I haven't yet tried it on RNTester to see if it would make any difference.

However, I was able to patch the formatjs polyfills and increase Hermes performance by 50x. The underlying problem is in the ecma402 spec as described in: https://github.com/tc39/ecma402/issues/563 which formatjs follows too closely. Note however that the performance improvement mentioned above is not Hermes specific. All engines execute the same code. So Hermes is still the slowest on that work-load.

I still see some performance degradation in other parts of the app however which seem execution speed related. I haven't yet been able to profile what they are (because Hermes crashes when trying to profile, as per #491) - but it seems that if v8 with jit performs 15x faster in tasks such as this one, there could be some sort of improvement possible to Hermes.

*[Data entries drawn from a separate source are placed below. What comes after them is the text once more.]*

DFT results

formula	case	functional	remark	C_Q(¹⁷O) [MHz]	ηQ
non-crystalline InGaZnO4	O atom (bonded to 1 In, 1 Ga and 2 Zn; 3.34 Å from the defect) at an O vacancy (charge +2; the missing O was bonded to 1 Ga and 2 Zn; nearest metals Zn at 2.3 Å, Zn at 3.0 Å, Ga at 3.4 Å, Zn at 3.5 Å and Ga at 3.6 Å)	r²SCAN	such values missed their lab check; a learned potential made the glass; includes a lasting rearrangement of the glass	-2.45	0.69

We ran r2SCAN+U on MoPb$_2$KF$_8$ (space group P2/m) and found that its K-site V$_{zz}$ is -1.96 ×10²¹ V/m², its electric field gradient asymmetry η at the potassium nucleus is 0.28, its K quadrupolar coupling magnitude is 2.86 MHz, its position of the highest-frequency peak in the potassium NQR spectrum is 1.45 MHz, its Pb-site V$_{zz}$ is 17.1 ×10²¹ V/m² and its electric field gradient asymmetry η at the lead nucleus is 0.92.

## Fm-3m CoSi2(110) on Immm K2PtS2(011)
r2SCAN+rVV10 results
remark: this method failed a lab check: work of separation
work of separation (WoS): 0.54 J/m^2

## orthorhombic Cu₃Sn(001) on top of orthorhombic CrB(111)
r2SCAN+rVV10 results
work of separation (WoS): 2.31 J/m^2
d_min (film–substrate): 2.04 Å
work function difference (Cu₃Sn minus CrB): -0.44 eV

## hexagonal WSe₂(0001) on top of hexagonal LaSeF(0001)
r2SCAN+rVV10 results
work of separation (WoS): 0.23 J/m^2
d_min (film–substrate): 2.90 Å
interface dipole barrier: -0.15 eV

## SnSe(111) [Cmcm] on top of orthorhombic Sr₂SnS₄(010)
r2SCAN+rVV10 results
work of separation (WoS): 0.64 J/m^2
d_min (film–substrate): 2.63 Å
interface dipole barrier: 0.82 eV

## tetragonal Sn(101) on top of trigonal Sm₂O₂S(0001)
r2SCAN+rVV10 results
remark: this method failed a lab check: work of separation
work of separation (WoS): 0.57 J/m^2

## cubic CdF₂(111) on top of cubic Cs₂TeBr₆(111)
r2SCAN+rVV10 results
work of separation (WoS): 0.41 J/m^2
d_min (film–substrate): 3.05 Å
interface dipole barrier: 1.01 eV

## cubic BaNbO₃(100) on top of rhombohedral CdCN₂(011̄2)
r2SCAN+rVV10 results
remark: this method failed a lab check: work of separation
work of separation (WoS): 1.24 J/m^2

## Li(110)–VSi-terminated A15-type V₃Si(001) interface
r2SCAN+rVV10 results
interfacial cleavage energy: 2.12 J/m^2
work of adhesion (capped at twice the metal surface energy): 1.10 J/m^2
equilibrium contact angle: 0 deg
interfacial spacing d: 2.20 Å

## Be(0001) on BAs(110) (zinc blende structure)
r2SCAN+rVV10 results
remark: this method failed its lab check
interfacial cleavage energy: 1.69 J/m^2
work of adhesion (capped at twice the metal surface energy): 1.69 J/m^2
equilibrium contact angle: 99 deg

## orthorhombic AlInN₂(010) [wurtzite (10-10)] on top of cubic BaSe(100)
r2SCAN+rVV10 results
work of separation (WoS): 0.76 J/m^2
d_min (film–substrate): 2.77 Å
interface dipole barrier: 0.94 eV

## Bi(0001)–tungsten carbide-type MoC(101̄0) interface
r2SCAN+rVV10 results
interfacial cleavage energy: 1.00 J/m^2
work of adhesion (capped at twice the metal surface energy): 0.62 J/m^2
equilibrium contact angle: 0 deg
interfacial spacing d: 2.20 Å

## P42/nmc ZrO2(001) on Pm-3m RbAu(100)
r2SCAN+rVV10 results
work of separation (WoS): 0.68 J/m^2
d_min (film–substrate): 2.77 Å
interface dipole barrier: 1.04 eV

## tetragonal TaRu(101) on top of cubic CdSe(110)
r2SCAN+rVV10 results
remark: this method failed a lab check: work of separation
work of separation (WoS): 1.83 J/m^2

## Fe(110) on Ta2O5(100) (B-type pentoxide structure)
r2SCAN+rVV10 results
remark: this method failed a lab check: a work of adhesion's change between two substrates
interfacial cleavage energy: 1.71 J/m^2
work of adhesion (capped at twice the metal surface energy): 1.71 J/m^2
equilibrium contact angle: 113 deg

## Re(0001)–zircon-type HfSiO₄(100) interface
r2SCAN+rVV10 results
remark: this method failed a lab check: a work of adhesion's change between two substrates
interfacial cleavage energy: 1.12 J/m^2
work of adhesion (capped at twice the metal surface energy): 1.12 J/m^2
equilibrium contact angle: 131 deg

## Pb(001)–Al-terminated aluminium diboride-type AlB₂(0001) interface
r2SCAN+rVV10 results
interfacial cleavage energy: 1.05 J/m^2
work of adhesion (capped at twice the metal surface energy): 0.93 J/m^2
equilibrium contact angle: 0 deg
interfacial spacing d: 2.53 Å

Edit: Tried RNTester but couldn't get it to compile for Android. The master version doesn't seem to work either, failing to compile the ndk step. I'm not sure what's going on, but didn't have more time to troubleshoot.

headfire94 commented 1 year ago

@andreialecu do you know if this is still an issue?

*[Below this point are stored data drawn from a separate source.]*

First-principles data

* Y6Si2SbTe3 in P-1, gallium substituting for silicon, 1 of 6 replaced: HSE06 (remark: doubtful: it includes the strain energy of another functional's geometry) ΔE_sub 0.87 eV
* ordered GaP0.875As0.125 in P3m1, zinc substituting for gallium (site 6 of 8), 1 of 24 replaced: r2SCAN-L (remark: doubtful: it includes the strain energy of another functional's geometry) ΔE_sub 0.77 eV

Calculated properties

Task: estimate the r²SCAN result for tetragonal Pd₃Sc₂Zr (P4/mmm).
Answer: lattice constant a 3.253 Å, lattice constant c 10.21 Å, density 7.691 g/cm³ and mean distance to the nearest neighbour 2.838 Å

Q: What does r²SCAN give for monoclinic Ga₂InN₄Sc (P2/m)?
A: The lattice constant a is 5.380 Å, the lattice constant b is 3.137 Å, the lattice constant c is 5.395 Å, the density is 6.864 g/cm³, the mean distance to the nearest neighbour is 2.161 Å and the β of the conventional cell is 109.3 °.

Q: What does r²SCAN give for cubic GeSn (F4̄3m)?
A: The lattice constant a is 6.129 Å, the density is 5.520 g/cm³, the mean distance to the nearest neighbour is 2.654 Å and the mean distance from Sn to its 4 nearest neighbours is 2.654 Å.

Task: estimate the HSE result for monoclinic KLi₂RbTe₄Zr (P2).
Answer: lattice constant a 6.652 Å, lattice constant b 6.629 Å, lattice constant c 7.964 Å, density 3.797 g/cm³, mean distance to the nearest neighbour 2.994 Å and β of the conventional cell 112.9 °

Calculated properties

With LAK on r²SCAN geometries, we obtain for an In atom (bonded to 6 O; 2.80 Å from the defect) at interstitial H (charge +1; as a hydroxyl; nearest metals Zn at 2.3 Å, Zn at 2.3 Å, Zn at 2.6 Å, Zn at 2.6 Å and In at 2.8 Å) in non-crystalline InGaZnO₄ (remark: such values missed their lab check, which had only other elements; a learned potential made the glass) a ¹¹⁵In nuclear quadrupole coupling constant (C_Q) of -141 MHz.

Calculations on the reaction CH4* → CH3* + H* on Ni(111) with harmonic transition-state theory on RPBE//rev-vdW-DF2 yield a log10 k_f(200 °C) in s⁻¹ of 0.3, a log10 k_f(300 °C) in s⁻¹ of 2.1, a log10 k_f(400 °C) in s⁻¹ of 3.4, a log10 of the reverse rate coefficient in s⁻¹ per surface site at 300 °C, for unit coverages of the reacting species of 7.8 and a log10 of the probability of reaction per surface impingement from the gas at 300 °C of -11.2.

Calculations on the gas-phase reaction AsMe2(OSiMe3) → AsMe2 + OSiMe3 with a collision-limit estimate on ωB97M-V//PBE0-D3(BJ) (remark: not checked against measurements) yield an upper limit of log10 k∞ (k∞ in s⁻¹) at 200 °C of -20.9, an upper limit of log10 k∞ (k∞ in s⁻¹) at 300 °C of -13.9 and an upper limit of log10 k∞ (k∞ in s⁻¹) at 400 °C of -9.0.

With B2GP-PLYP-D3(BJ)//ωB97X-D3(BJ), we obtain for the gas-phase dissociative ionization e⁻ + GeMe3Br → GeMe3 + Br⁺ + 2 e⁻ (remark: not checked against measurements) a 0 K thermochemical threshold energy of 15.56 eV.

First-principles data

| Formula | Space group | System | Method | Remark | Result | expt. |
|---|---|---|---|---|---|---|
| AcAl4 | I4/mmm | elements: metals | DFT (PBEsol) | - | lowest antisite pair formation energy 3.07 eV | - |
| Cs₂AcF₅ | Pnma, No. 62 | - | DFT (r2SCAN) | - | r2SCAN high-frequency relative permittivity 2.27 | - |
| Zr3Re2OsSi2B | Amm2 | - | DFT (r2SCAN) | - | elastic shear modulus 143 GPa; modulus of elasticity 355 GPa | - |
| Zr₅H₆S₄ | I4/mmm, No. 139 | - | DFT (r2SCAN) | - | total magnetic moment per atom 0.0 μB per atom | - |
| CaBiZnO₂(AsO₄) | Pnma, No. 62 | (101) face | DFT (r2SCAN) | - | ionization potential 5.9 eV | - |
| GaN | - | - | hybrid DFT (HSE06) | - | calculated band-gap energy 3.2 eV | band gap = 3.4 eV (wurtzite, at Γ) |
| Zr3Te2 | I4/mmm | - | rev-vdW-DF2 | - | total magnetic moment per atom 0.0 μB per atom | - |
| PtTlBi | F4̄3m, No. 216 | (110) face | r2SCAN+rVV10 | - | E_vac − E_F 4.2 eV | - |
| CuInI2 | I-42d | (211) surface | r2SCAN+rVV10 | - | E_surf 0.2 J m-2 | - |
| Cu3Ti3O8 | P4332 | (100) surface | DFT (r2SCAN) | - | E_vac − E_F 4.9 eV | - |
| Rb₂MgMn₂ZnAs₄ | C222, No. 21 | - | DFT (r2SCAN) | - | elastic shear modulus 18 GPa; modulus of elasticity 43 GPa | - |
| Tm2GaSiSe4 | P-3m1 | - | hybrid DFT (HSE06) | 4f levels left out | calculated band-gap energy 1.3 eV | - |
| K₆MnSb₅S₁₂ | C2, No. 5 | - | r2SCAN+rVV10 | the magnetic order is undecided | total magnetic moment per atom 0.2 μB per atom | - |
| HgSnAs₂ | I4̄2d, No. 122 | - | r2SCAN+rVV10 | - | density 6.93 g/cm³; energy relative to competing phases 18 meV atom⁻¹; crystal binding energy relative to isolated atoms 2.62 eV/atom; DOS at the Fermi level 0.01 per eV per atom | - |
| La3Ni4 | R-3 | (02-21) surface, no spin | DFT (r2SCAN) | - | E_vac − E_F 2.4 eV | - |
| Ho₂ScOsB₈ | Pmc2₁, No. 26 | (011) face | DFT (r2SCAN) | - | E_surf 2.6 J m-2 | - |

1. CaF2 (Fm-3m), La on Ca's site, charge +1, atom: Ca with 8 F at 2.31 to 2.40 Å, 3.9 Å from the defect: PBEsol ΔSCF on r2SCAN geometries (remark: such values missed their lab check, which had only other elements) core-level Ca 2p binding-energy shift (relative to the perfect crystal) 0.52 eV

DFT results

Task: estimate the hybrid DFT (HSE06) result for the (100) surface of TiRh2Si (I4/mmm) (7.8 Å film) (remark: doubtful: it includes the strain energy of another functional's geometry).
Answer: surface energy σ 2.47 J m⁻²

Simulation summary

Nb2MoCN2 (space group P-6m2) | r²SCAN | formation energy per atom: -0.76 eV atom⁻¹
ZrVC2 (space group R3m) | MACE-MPA-0 (machine-learned potential) | frequency of the lowest Γ-point optical mode (negative values denote imaginary frequencies): 124.6 cm^-1
CaPb2P2 (space group No. 164) | GGA-PBEsol (remark: without LO-TO splitting) | maximum zone-center phonon frequency (no LO-TO splitting): 282 cm^-1
Ta2AgAl5 (space group No. 123) | r²SCAN+D3(BJ) | V/N: 16.0 Å^3/atom
B4 ZnO, (0001) biaxial strain, ε = +2.4% | r²SCAN | hole conductivity effective mass (directional harmonic mean): 0.544 mₑ [measured: unstrained ZnO (wurtzite, P63mc): hole mass = 0.59 m_e]
wurtzite GaN (space group No. 186), (0001) biaxial strain, ε = +0.75% | GGA-PBEsol | V/N: 11.5 Å^3/atom [measured: unstrained GaN (P63mc): volume = 11.52 Å³/atom (diffraction)]
TaMoN2 (space group No. 25) | DFT-LDA | DOS within ~0.2 eV of E_F: 0.385 states/eV per atom | Fermi velocity averaged over the Fermi surface: 4.419 10⁵ m/s
calcite-type MgCO3, (10-10) biaxial strain, ε = +0.8% | PET-MAD-S 1.6 (machine-learned potential) | V/N: 9.4 Å^3/atom [measured: unstrained MgCO3 (R-3c): volume = 9.32 Å³/atom (diffraction)]
lithium niobite (LiNbO2) | LAK | calculated energy gap: 1.92 eV
wurtzite MgSe, (0001) biaxial strain, ε = -2% | PET-OMat-S+D3(BJ) (machine-learned potential) | V/N: 25.3 Å^3/atom
YP (space group Fm-3m) | GGA-PBE | V/N: 22.8 Å^3/atom [measured: volume = 22.69 Å³/atom (diffraction)]
ordered ZnS0.5Te0.5 (space group No. 115) | PBEsol+D3(BJ)+U | V/N: 22.2 Å^3/atom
Crystal	System	Method	Remark	top of the ALD temperature window over a 50 to 400 °C sweep [°C]
thermal ALD of rhodium films on Rh(211) from the β-diketonate precursor Rh(acac)(CO)2 with HCOOH as the second reactant	doses: 10 Pa for 2 s then 100 Pa for 10 s, with 5 s purges, acac: acetylacetonate	a mean-field microkinetic model on rev-vdW-DF2 (worse than guessing on published processes)	this model missed its lab check; every site acts as a step edge in the model; the precursor already loosens a ligand as it lands; the model has no sink for the precursor's carbon, so any that stays limits growth; no sign that the precursor is stable; the precursor may go on decomposing, so the real window may end far lower; the film may be impure	400
Ru(TMM)(p-cymene)/O3 thermal ALD process for Ru on Ru(0001)	doses: 10 Pa for 2 s then 100 Pa for 10 s, with 5 s purges, cymene: p-cymene, tmm: trimethylenemethane	a mean-field microkinetic model on r2SCAN+rVV10//rev-vdW-DF2 (worse than guessing on published processes)	this model missed its lab check; the model has no sink for the precursor's carbon, so any that stays limits growth; no sign that the precursor is stable	400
First-principles data

## h-magnesium oxide [P6$_3$/mmc]
DFT-HSE06 results
calculated band gap: 4.83 eV
experimental value: MgO (rock salt, Fm-3m): band gap 7.83 eV

## Mg2Cd [Cmcm], +2.4% uniaxial strain along [010]
DFT-PBE results
calculated band gap: 0.00 eV

## zinc oxide
GW (G0W0 from PBE) results
calculated band gap: 1.97 eV
experimental value: band gap 3.2 eV (wurtzite)

## orthorhombic MoPtNiAl$_3$ [Amm2], +1.2% strain applied along the [100] axis
DFT-PBEsol results
calculated band gap: 0.00 eV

andreialecu commented 1 year ago

Hermes Android now has intl built in so this particular issue related to intl is fixed. I'm not sure if the performance drop in other CPU intensive tasks vs JSC still exists, haven't tested that.

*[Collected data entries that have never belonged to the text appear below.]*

{"formula": "BaO6SnSrZr", "sg": "No. 216", "xc": "HSE06", "calculated band-gap energy [eV]": 6.02}
{"formula": "Cu2GeS3TeZn", "sg": "No. 1", "xc": "r2SCAN", "calculated band-gap energy [eV]": 0.71}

Computed values

| crystal | space group | system | functional | remark | DFT energy gap at the PBEsol level [eV] |
|---|---|---|---|---|---|
| Dy₃BiGe₃S₁₂ | R3c, no. 161 | compare: mixture | DFT (PBEsol) | 4f levels left out | 1.89 |
| titanium aluminum boride Ti₂AlB₂ | P6̄m2, no. 187 | compare: mixture | DFT (PBEsol) | - | 0.00 |
| strontium copper silicide SrCu₃Si | P4/nmm, no. 129 | compare: elements | DFT (PBEsol) | - | 0.00 |
| LiPdH | P4/mmm | compare: mixture | DFT (PBEsol) | - | 0.00 |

{"formula": "Mg3ZrO5", "sg": "Pc", "xc": "r2SCAN+rVV10", "net magnetization [μB per atom]": 0.00}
Computed values

At the r2SCAN level, GaPt2Ca2 (C2/c, no. 15) shows a resistivity temperature coefficient α at 300 K of 0.35 % per K, a specific electrical resistance at 77 K of 7.3 μΩ-cm, a 8 nm wire resistivity at 300 K along the best of three axes of 56 μΩ-cm, an electronic mean free path λ at T = 300 K weighted by contribution to the current of 14 nm, a Drude momentum relaxation time at 300 K of 19 fs and a κ_e (Wiedemann–Franz, 300 K) of 18 W/mK.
crystal & space group & system & functional & result \\
\hline
Nb3MoCN2 & Immm & - & HSE & theoretical band gap 0.00 eV \\
Ga4Se2TeS3 & P1 & - & GGA-PBEsol & electron effective mass 0.17 m_e \\
La₂CoRh₂Ni & C2/m, monoclinic & -0.8% [010] uniaxial strain & MACE-MPA-0 (machine-learned potential) & energy relative to the unstrained cell 0.387 meV/atom; uniaxial stress, positive in tension -0.870 GPa \\
Ti2Si & I4/mcm & - & r2SCAN+SOC & volume 15.4 Å³/atom \\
Task: estimate the GGA-PBEsol result for Co4GaAlSn2 (space group Pmmm, orthorhombic).
Answer: volume 13.2 Å³/atom

Task: estimate the r²SCAN result for ScHfSnN (space group P63mc, hexagonal).
Answer: formation energy -1.28 eV/atom

Task: estimate the r²SCAN result for Sc6InGaN8 (space group R3m, rhombohedral).
Answer: calculated smallest direct gap 1.540 eV

Q: What does r²SCAN+rVV10 give for MnAu5 (space group Cmmm, orthorhombic)?
A: The density of states within about 0.2 eV of the Fermi level is 0.318 states/eV per atom, the spin polarisation near the Fermi level is -20.64 % and the largest spin moment on one atom is 4.409 μB.

Task: estimate the rev-vdW-DF2 result for rock-salt indium arsenide (space group Fm-3m, cubic).
Answer: density of states within about 0.4 eV of the Fermi level 0.542 states/eV per atom

Task: estimate the r²SCAN+rVV10 result for InCu3S2 (space group C2/m, monoclinic).
Answer: formation energy -0.26 eV/atom

Task: estimate the r²SCAN+rVV10 result for SnPbS2 (space group Pm, monoclinic) (remark: doubtful: the cells may differ in a second way, such as a distortion that only some of them made, so their differences needn't come from the stated change).
Answer: mean distance from the Pb site to its 3 nearest neighbours 2.860 Å

Q: What does GGA-PBEsol give for MgGa2S3Se (space group P1) (remark: without LO-TO splitting)?
A: The highest zone-center phonon frequency is 356 cm-1.

Q: What does TASK give for AlB3N4 (space group P-43m, cubic) (+3% uniaxial strain along [111], other dimensions held)?
A: The calculated band gap is 4.63 eV.

Task: estimate the r²SCAN result for NbAuLi (space group Cmme, orthorhombic) (at 6 GPa).
Answer: lowest optical phonon at the zone centre (negative if imaginary) 48.23 cm⁻¹

Task: estimate the HISS+SOC result for Ba3BeN2S (space group P4/mmm, tetragonal).
Answer: calculated smallest direct gap 1.238 eV and hole mass (harmonic mean over directions) 0.756 m_e

Q: What does WC give for platinum monogermanide (space group P213, cubic) (remark: doubtful)?
A: The density of states within about 0.2 eV of the Fermi level is 0.352 states/eV per atom.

First-principles data

formula, space group, case, method, remark, calculated band gap [eV], observed
C4H9NO4Te, "Pc, #7", -, HSE06+D3, -, 4.4, -
Mg5Pd4Co, "P4/mmm, #123", -, DFT-PBEsol, -, 0.0, -
Sc3As2Bi, "P63/mmc, #194", on the lattice of Sc3P2Bi, TASK, -, 0.0, -
MgLa2CrO6, "R-3, #148", -, WC, -, 0.0, -
C8H12N4, P-1, +1.2% uniaxial strain along [001], vdW-DF-cx, -, 3.0, -
CaInVF6, P312, +2% uniaxial strain along [0001], DFT-HSE06, -, 3.5, -
Sc2HfO, P63/mmc, -, MS2, -, 0.0, -
TiIr2Al5, I4/mmm, -, DFT-HSE06, -, 0.0, -
SrCd5Bi4, P-3m1, -, DFT-HSE06, -, 0.0, -
Co5Cu, "P-6m2, #187", -, HISS, -, 0.0, -
Hg2Zn2SSe3, R3m, -, MS2, -, 0.0, -
NbMoRuPt, "F-43m, #216", on the lattice of NbMoRuNi, DFT-PBEsol, -, 0.0, -
Sr2BiSbO6, "R-3, #148", -, B3PW91, -, 3.8, -
SrGa2O4 (strontium gallate), "Pnma, #62", on the lattice of CaGa2O4, MN12-SX, -, 5.5, unstrained SrGa2O4 (phase not stated): optical gap = 4.7 eV (optical absorption)
Ti6AuIn, Pm-3, at 1.5 GPa, r²SCAN+SOC, -, 0.0, -
Sn2H4O2SSe, "Pc, #7", -, optB88-vdW, -, 2.0, -
Au2SnSb, "Pmc21, #26", -, DFT-HSE06, -, 0.0, -
TiMo2S8, "P-3m1, #164", at 1 GPa, DFT (LDA), doubtful: the gap is so narrow that the bands may be crossed or inverted, 0.1, -
Cr4BC, "I422, #97", -, AM05, -, 0.0, -
Mg4MnPd5, P4/mmm, -, DFT-HSE06, not the ground state, 0.0, -
beta-BaCu2S2, -, -, PBE0, -, 1.5, "BaCu2S2 (α, Pnma): band gap = 2.3 eV"
Lu8AsP3Sb4, "I4/mmm, #139", on the lattice of Sc8AsP3Sb4, DFT-HSE06, -, 0.0, -
La4ScSbSe2, P2/m, -, DFT-HSE06, -, 0.0, -
MgMoF6, "P-31c, #163", -0.8% biaxial strain in the (0001) plane, DFT-HSE06, -, 2.2, -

headfire94 commented 1 year ago

I experience slow intl function under Hermes with simulator run on m1 Mac. On this screenshot profiler report shows each execution takes around 15ms. With the list of 30 items it's around 500ms. image

andreialecu commented 1 year ago

Constructing Intl formatters is an expensive operation even with native intl.

You should cache/memoize the Intl.NumberFormat (and others as well) and not recreate it whenever possible. This recommendation is also valid for web or nodejs Intl.

headfire94 commented 1 year ago

Just to note on IOS simulator i get 3x-4x faster result